ABSTRACT

The evolution of cities is the largely unplanned and unintended outcome of more or less deliberate actions by many individuals and dispersed agencies searching to find a way out of the problems and circumstances they experience. As such, urban evolution is consciously man-made and even policy-made in many respects, but it does not unfold harmoniously according to the lines of a strategic plan. There is no complete control, not even in countries where powers are shaped to enable hierarchical planning. On the other hand, collectivities feel the need for ‘strategic devices’ to guide action. Such strategic devices are frequently invented and promoted not just by single planning agencies, but by all sorts of coalitions of stakeholders and shareholders both in the public sector and/or the private sector.

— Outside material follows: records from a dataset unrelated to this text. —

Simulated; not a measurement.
{"formula": "Cd2Os2O7", "space_group": "Fd-3m", "property": "dielectric response", "method": {"name": "r²SCAN finite displacements for the vibrations and the Born charges, by forces and Berry phases, and HSE06 perturbation theory for the electronic permittivity, at 0 K, in its magnetic order and averaged over that order's domains", "program": "dft", "known_error": "In our tests of this method on magnetic insulators in which HSE06 gave a value, most of them with a U, the electronic permittivity was typically 5% from the measured one (12 crystals, whose mean errors reached 10%), and the static one typically 7% (15, many measured at room temperature, whose mean errors reached 21%), but no tested crystal had a moment on a 4d or 5d metal."}, "notes": ["Perturbation theory here doesn't take r²SCAN with spin, so the electronic permittivity is HSE06's, on the same structure.", "The indices and the reflectance, at normal incidence, hold well below the gap and above the vibrations, and the polarisability is by Clausius and Mossotti's relation.", "Tensors have x along a and y in the plane of a and b, and a Born tensor is that of the atom at its site's listed position, with a row for each direction of the field. An element's sites are numbered in the structure's order.", "The listed frequencies are harmonic, at Γ and transverse, with each degenerate set given once. Stability away from Γ wasn't calculated.", "The values leave out spin–orbit coupling.", "The remaining notes are on the crystal's structure and ground state.", "With spin–orbit coupling a gap in r²SCAN is usually too narrow, so it needn't be nearer the real one than the gap without.", "The magnetic orders were compared without spin–orbit coupling, which is strong on Os, and can change which is lowest.", "r²SCAN can choose the wrong magnetic order, or give one to a crystal that really has none."], "caution": "Some of these results are doubtful; see the notes after them.", "structure": {"origin_choice": 2, "cell": {"a": 10.196}, "sites": [["Cd", "16c", 0, 0, 0], ["Os", "16d", 0.5, 0.5, 0.5], ["O", "8a", 0.125, 0.125, 0.125], ["O", "48f", 0.4309, 0.125, 0.125]], "relaxed_in": "r²SCAN", "starting_structure": "a calculated one from the Materials Project"}, "values": {"static_permittivity": 23.1, "electronic_permittivity": 8.21, "ionic_permittivity": 14.9, "refractive_index": 2.87, "principal_refractive_indices": [2.865, 2.865, 2.865], "birefringence": 0.0, "reflectance_below_the_gap": 0.233, "electronic_polarisability_Å3_per_formula_unit": 22.3, "static_permittivity_tensor": [[23.1, 0, 0], [0, 23.1, 0], [0, 0, 23.1]], "electronic_permittivity_tensor": [[8.21, 0, 0], [0, 8.21, 0], [0, 0, 8.21]], "born_charges_e": [{"site": "Cd", "mean": 2.55, "tensor": [[2.55, 0.01, 0.01], [0.01, 2.55, 0.01], [0.01, 0.01, 2.55]]}, {"site": "Os", "mean": 7.94, "tensor": [[7.94, 0.38, 0.38], [0.38, 7.94, 0.38], [0.38, 0.38, 7.94]]}, {"site": "O1", "mean": -2.09}, {"site": "O2", "mean": -3.15, "tensor": [[-2.23, 0, 0], [0, -3.61, -2.32], [0, -2.32, -3.61]]}], "infrared_active_frequencies_cm-1": [89, 113, 212, 357, 382, 442, 597], "permittivity_that_each_adds": [1.18, 2.42, 1.86, 4.67, 0.29, 0.15, 4.31], "other_optical_frequencies_cm-1": [81, 88, 134, 175, 185, 214, 234, 264, 281, 305, 352, 395, 441, 452, 488, 656, 726, 803], "highest_polar_longitudinal_frequency_cm-1": 770}, "measured": ["The measured highest Raman-active phonon that isn't an LO mode is about 774 cm⁻¹, at 15 K, by Raman scattering, on a single crystal (Nguyen et al., Nature Communications, 2017).", "A measured frequency includes anharmonicity, which a harmonic one leaves out, and a mode that the measurement doesn't see can lie higher.", "Measured: highest zone-centre phonon 774.3 cm⁻¹ (cubic pyrochlore, single crystal, 15 K, Raman scattering)."], "ground_state": {"method": "r²SCAN", "program": "dft", "energy_above_hull_meV_per_atom": 0, "magnetic_order": "antiferromagnetic"}, "notes_on_the_results": {"notes": ["Of the 14.9 that the ions add to the mean permittivity, 4.67 comes from the vibration at 357 cm⁻¹ (kinetic energy 72% O and 21% Os), 4.31 from that at 597 cm⁻¹ (95% O) and 2.42 from that at 113 cm⁻¹ (91% Cd). The lowest vibration that adds 0.1 or more is at 89 cm⁻¹ (62% Cd and 30% Os), and adds 1.18. The polar vibrations' mean frequency, weighted by what each adds and taken over inverse squares, is 186 cm⁻¹.", "The lowest optical vibration's kinetic energy is 98% Cd, and the highest one's 100% O.", "Where the gap without exact exchange is narrow or closed, as it is here, HSE06's electronic permittivity can be far off.", "Whether it has a gap depends on its magnetic state, since it is a metal in at least one other that was tried.", "The structure's symmetry forbids piezoelectricity.", "For comparison, the crystal was relaxed again and calculated wholly in PBEsol, with a U of 2.5 eV on Os. Its volume there is 0.5% smaller. Its gap on the k-mesh is then 0.34 eV. That gives a mean electronic permittivity of 14.11 and a static one of 28.8, with the lowest vibration at 78 cm⁻¹. That relaxation, and any run in PBEsol with phonons or Berry phases, count in this record's times, but not in its values.", "The remaining notes are on the crystal's structure and ground state.", "In its magnetic order, a distortion shifts atoms by up to 0.07 Å, which is averaged out in the structure that is given.", "The ground state's band edges weren't searched for again with spin–orbit coupling, so its gap with that may be too wide.", "Without a U, the gap in r²SCAN of a compound with moments on an open d shell can be several times too narrow."]}, "run_times": {"this_property": ["r²SCAN finite-difference Γ-point phonons with their ground state (44 atoms, 72 k-points, spin-polarised): 19 min on 16 vCPUs (AMD EPYC).", "r²SCAN single point with Berry-phase polarisation, 18 runs (44 atoms, 100 k-points, spin-polarised): 41 s to 4.9 min each on 16 vCPUs, summing to 50 min.", "HSE06 single point (44 atoms, 3×3×3 k-mesh, spin-polarised): 3.9 min on 16 vCPUs (Intel Xeon).", "HSE06 DFPT permittivity and Born charges with their ground state (44 atoms, 3×3×3 k-mesh, further k-points of its own for the field's response, spin-polarised): 40 min on 32 vCPUs (Intel Xeon).", "PBEsol+U single point, 6 runs (44 atoms, 36 k-points, spin-polarised): 40 to 92 s each on 4 vCPUs (AMD EPYC), summing to 6.5 min.", "PBEsol+U single point, 2 runs (44 atoms, spin-polarised): 37 s (128 k-points) and 51 s (72 k-points) on 16 vCPUs.", "PBEsol+U search for the lowest filling of the orbitals (44 atoms, 4 k-points, spin-polarised, light settings): 19 s on 4 vCPUs (AMD EPYC).", "PBEsol+U relaxation (44 atoms, 36 k-points, spin-polarised, 9 steps): 48 s on 16 vCPUs (AMD EPYC).", "PBEsol+U single point with band energies, 2 runs (44 atoms, 72 k-points, spin-polarised): 33 s (bands at 8 k-points) and 87 s (bands at 48 k-points) on 16 vCPUs (AMD EPYC).", "PBEsol+U DFPT Γ-point phonons, permittivity and Born charges with their ground state (44 atoms, 72 k-points, further k-points of its own for the field's response, spin-polarised): 10 min on 16 vCPUs (AMD EPYC).", "Together these used 45 vCPU-hours."]}}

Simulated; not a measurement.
{"formula": "LiTlRuBr6", "space_group": "P312", "property": "relaxed structure and formation energy", "method": {"name": "r²SCAN+rVV10", "program": "our DFT code"}, "notes": ["A learned potential took the relaxation's first steps, and DFT finished it. No distortion of lower symmetry was looked for, except any that an order of spins or orbitals brings, so the crystal may be unstable against one.", "The values with spin–orbit coupling rest on a further run, with no atom moved and the spins started along c. All the others leave it out. In our tests on six compounds, our DFT code and VASP differed by 0.01 eV per atom on average in the coupling's effect on the formation energy.", "The hull is built from a list of measured and predicted phases of these elements, in the same method. Most of those were relaxed by a learned potential and then loosely by DFT, which in a few left the potential's cell as it was.", "In our tests the cohesive energies of 22 transition metals missed by 0.4 eV per atom on average, and a compound carries its elements' errors in proportion.", "Without spin–orbit coupling, which lowers free atoms of Tl, Pb, Bi and Po, the cohesive energy is too high.", "The formation energy is relative to bcc Li, hcp Tl, hcp Ru and solid Br₂.", "Our list of phases has no other structure of this formula, so none was compared.", "Its gap is called direct or indirect in the zone of the magnetic cell, which is twice as large as the crystal's primitive cell and folds its bands.", "Without a U, the gap in r²SCAN+rVV10 of a compound with moments on an open d shell can be several times too narrow.", "The magnetic orders were compared without spin–orbit coupling, which is strong on Ru, and can change which is lowest.", "r²SCAN+rVV10 can choose the wrong magnetic order, or give one to a crystal that really has none."], "values": {"formation_energy_eV_per_atom": -0.765, "energy_above_hull_meV_per_atom": 55, "cohesive_energy_eV_per_atom": 2.94, "band_gap_eV": 0.4, "gap_is_direct": false, "least_direct_gap_eV": 0.45, "density_g_per_cm3": 4.95, "volume_Å3_per_atom": 29.49, "magnetic_order": "antiferromagnetic", "kind_of_order_is_decided_in_this_method": true, "net_moment_μB_per_formula_unit": 0.0, "formation_energy_with_spin_orbit_eV_per_atom": -0.746, "band_gap_with_spin_orbit_eV": 0.32, "dimensions_of_bonding": 3, "is_polar": false, "nearest_neighbours_Å": {"Ru–Br": 2.49, "Li–Br": 2.66, "Tl–Br": 3.17}, "neighbours": {"Li": "6 Br at 2.66 Å [LiBr₆ octahedron, angles 79 to 97°]", "Tl": "6 Br at 3.17 Å [TlBr₆ octahedron, angles 87 to 96°]", "Ru": "6 Br at 2.49 Å [RuBr₆ octahedron, angles 85 to 97°]", "Br": "1 Ru at 2.49 Å, 1 Li at 2.66 Å and 1 Tl at 3.17 Å"}, "shortest_distances_of_other_pairs_Å": {"Li–Ru": 3.89}, "lowest_mixture_of_other_formulas": [{"formula": "Tl2RuBr6", "space_group": "P2_1/c", "share_of_atoms": 0.5, "formation_energy_eV_per_atom": -0.677, "structure_is_from": "Alexandria"}, {"formula": "RuBr4", "space_group": "Pbca", "share_of_atoms": 0.278, "formation_energy_eV_per_atom": -0.344, "structure_is_by_analogy": true}, {"formula": "LiBr", "space_group": "Fm-3m", "share_of_atoms": 0.222, "formation_energy_eV_per_atom": -1.736, "structure_is_from": "the Materials Project"}], "energy_above_that_mixture_meV_per_atom": 55}, "structure": {"cell": {"a": 6.729, "c": 6.768}, "sites": [["Li", "1a", 0, 0, 0], ["Tl", "1d", "1/3", "2/3", 0.5], ["Ru", "1e", "2/3", "1/3", 0], ["Br", "6l", 0.3522, 0.0501, 0.7841]], "relaxed_in": "r²SCAN+rVV10", "before_relaxation": {"source": "a calculated one from the Alexandria database", "space_group": "P312", "cell": {"a": 6.847, "c": 7.094}, "sites": [["Li", "1a", 0, 0, 0], ["Tl", "1d", "1/3", "2/3", 0.5], ["Ru", "1e", "2/3", "1/3", 0], ["Br", "6l", 0.3559, 0.048, 0.795]]}}, "notes_on_the_results": {"notes": ["Through its 6 Br, Li shares edges with 3 Ru, and corners with 6 Tl. Through its 6 Br, Tl shares corners with 6 Li and 6 Ru. Through its 6 Br, Ru shares edges with 3 Li, and corners with 6 Tl.", "Spin–orbit coupling changes the gap by at most a third, and on average narrows the direct gaps by under a third of the least one, so the bands are taken not to be inverted by it."], "on_the_method": {"known_error": "On compounds with a large volume per atom in our tests, it missed measured formation enthalpies by 0.06 eV per atom and volumes by 1.7% on average. Its competing phases and elements may have used any of our builds. Put on one zero, their energies agreed within 0.13 meV per atom in nine of ten, but about one magnetic run in fifty ended in another state."}}, "run_times": {"relaxation_and_ground_state": ["The learned potential PET-MAD, first guess at the structure, which DFT may not use (9 atoms): 13 s on 4 vCPUs (AMD EPYC).", "Our DFT code, r²SCAN+rVV10 single point, 4 runs: from 4 s (9 atoms, 4×4×4 k-mesh, light settings) to 30 s (9 atoms, 4×4×4 k-mesh, spin-polarised) on 4 vCPUs, summing to 50 s.", "Our DFT code, r²SCAN+rVV10 single point, 3 runs (spin-polarised): from 11 s (9 atoms, 192 k-points) to 15 s (18 atoms, 32 k-points, light settings) on 16 vCPUs (Intel Xeon), summing to 40 s.", "Our DFT code, r²SCAN+rVV10 relaxation, 4 runs (spin-polarised): from 9 s (9 atoms, 150 k-points, 2 steps) to 25 s (18 atoms, 75 k-points, 5 steps) on 16 vCPUs (Intel Xeon), summing to 66 s.", "Our DFT code, r²SCAN+rVV10 single point with band energies, 4 runs (18 atoms, spin-polarised): from 7 s (32 k-points, bands at 12 k-points) to 47 s (75 k-points, bands at 36 k-points) on 16 vCPUs, summing to 96 s.", "Our DFT code, r²SCAN+rVV10+SOC single point with band energies, 2 runs (18 atoms, 32 k-points): 28 s (bands at 12 k-points) and 36 s (with a search for the band edges over many further k-points) on 16 vCPUs (Intel Xeon).", "Together these used 75 vCPU-minutes."]}}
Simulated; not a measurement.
{"formula": "CrAgAl2", "space_group": "P4/mmm", "property": "optical response and colour of a metal", "method": {"name": "r²SCAN", "program": "dft", "known_error": "In our tests on 21 metals, its reflectance near 633 nm missed the measured one by 4 percentage points in the median, but by 19 to 28 in copper, TiN and AuAl₂, and in an earlier test by 38 in VN."}, "notes": ["The spectrum is that of independent particles, without local fields or spin–orbit coupling. The free electrons' damping isn't calculated, but taken as 0.1 eV. The transitions between bands are smeared by 0.1 eV, and their lifetimes, which would smooth peaks and dips, are left out.", "A reflectance is a flat surface's at normal incidence, and the colour is that of its mirror reflection in daylight. They and ε are means over polarisations. The film is free-standing and has that mean ε, and the sunlight is AM1.5G. The sphere is far smaller than the wavelength, and a value for a range is a mean over photon energy. The dip is the lowest clear local minimum from 390 to 750 nm, and its place is only rough.", "r²SCAN puts the filled d bands of Ag too high, so any transitions from them begin too low, in a true metal by some tenths of an eV. These are the figures of the magnetic order that is given, and can change much with that order. The plasma energy and colour can be far off if the moments are false.", "The lowest plasmon is taken as the first energy at which ε₁ rises through zero with an ε₂ under 2, or under 5 if that zero is sharp. The strongest peak of energy loss can lie far higher. Over 8 eV ε₁ often grazes zero, so the plasmon can be many eV wide, and another zero could have counted. Its energy hasn't been tested against measurement.", "The remaining notes are on the crystal's structure and ground state.", "r²SCAN puts the magnetic metals Cr, Fe and Co too low in energy beside many of their compounds, so one that has been made can seem unstable, most of all where that element is among its competing phases.", "r²SCAN can give a metal moments that are too large, or that the real one lacks, and can choose the wrong order."], "structure": {"cell": {"a": 2.929, "c": 7.034}, "sites": [["Cr", "1a", 0, 0, 0], ["Ag", "1b", 0, 0, 0.5], ["Al", "2h", 0.5, 0.5, 0.2256]], "relaxed_in": "r²SCAN", "starting_structure": "a calculated one from the Alexandria database"}, "values": {"unscreened_plasma_energy_of_free_electrons_eV": 4.05, "polarisation_of_plasmon_and_onset": "none, as they are those of the mean ε", "lowest_plasmon_eV": 16.26, "interband_onset_eV": null, "reflectance_percent": {"450 nm": 51, "550 nm": 53, "633 nm": 49, "650 nm": 49}, "permittivity_at_633_nm": {"ε1": 5.7, "ε2": 19}, "dip_in_reflectance": {"wavelength_nm": 700, "reflectance_percent": 48}, "interband_ε2": {"0.5 eV": 62, "0.75 eV": 56, "1 eV": 37, "1.25 eV": 21, "1.5 eV": 16, "2 eV": 20, "3 eV": 15, "5 eV": 8.7}, "colour_CIELAB": {"L*": 77, "a*": -2, "b*": 1, "C*": 3}, "sunlight_absorbed_by_an_opaque_piece_percent": 44, "daylight_through_a_10_nm_film_percent": 22, "width_of_hyperbolic_range_eV": 0.0, "absorption_of_a_small_sphere_in_water_um2_per_um3": {"400 to 700 nm": 14, "700 to 1350 nm": 6.4}, "mean_interband_ε2_from_800_to_2500_nm": 38}, "ground_state": {"method": "r²SCAN", "program": "dft", "energy_above_hull_meV_per_atom": 84, "magnetic_order": "antiferromagnetic"}, "notes_on_the_results": {"notes": ["The free electrons' plasma energy is 4.05 eV (4.1 across c and 4.0 along c). The mean ε₁ first rises through zero at 1.54 eV, but with an ε₂ of 17 that is too damped to count as a plasmon. The lowest zero that is sharp, or has little loss, is the plasmon at 16.26 eV.", "Up to 8 eV, the mean ε₂ of the transitions between bands has local peaks of 68 at 0.6 eV, 21 at 2.2 eV and 16 at 3.7 eV. It is already over 1 at 0.3 eV, the lowest energy that is looked at, so no onset is given. A clear window, in which it stays under 1 just above the plasmon, is looked for only where the plasmon lies under 5 eV.", "Between 0.5 and 5 eV, a small sphere of it in water absorbs with its most prominent peak at 3.24 eV, where its cross-section for each volume is 26 μm² per μm³ and ε is 0.76 + 11i for the polarisation that absorbs most. By 5 eV that cross-section has risen further, to 61. The sphere's plasmon needs ε₁ near −3.5 and a small ε₂.", "From 3.18 eV to 3.81 eV, ε₁ is negative for one polarisation and positive for another, and that is the widest of several such stretches. But to count as hyperbolic it has to be larger in size than ε₂ in both, and no such range is 0.05 eV wide. Within that stretch it comes nearest at 3.66 eV, where ε is 3.2 + 15i across c and −3.4 + 17i along c."]}, "run_times": {"this_property": ["r²SCAN single point with independent-particle optics (8 atoms, 1,728 k-points, 432-point k-mesh for the optics, 88 bands, k·p interpolation between the k-points, spin-polarised): 48 s on 16 vCPUs (AMD EPYC)."]}}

Strategic devices (collective missions, visions, plans etc.) attempt to settle or to stimulate certain joint courses in individual actions. The strategic devices may contain compulsory or contractual conditions, but sometimes they are just indicative, and not necessarily legally binding. The strategic dimension lies in the transcendence of individual horizons in scope and time – i.e. in exceeding the reach of single actors, single-purpose behaviours, and the space-time span of daily activities and routines – and in the selection of symbols that enable the reproduction of a joint direction for a possible future of cities that directly and indirectly might be shared by an unspecified number of individual agents. Obviously, the possible impact of strategic devices is extremely sensitive to the different ways in which the conditions for action are framed in the multifarious context of individuals and agencies.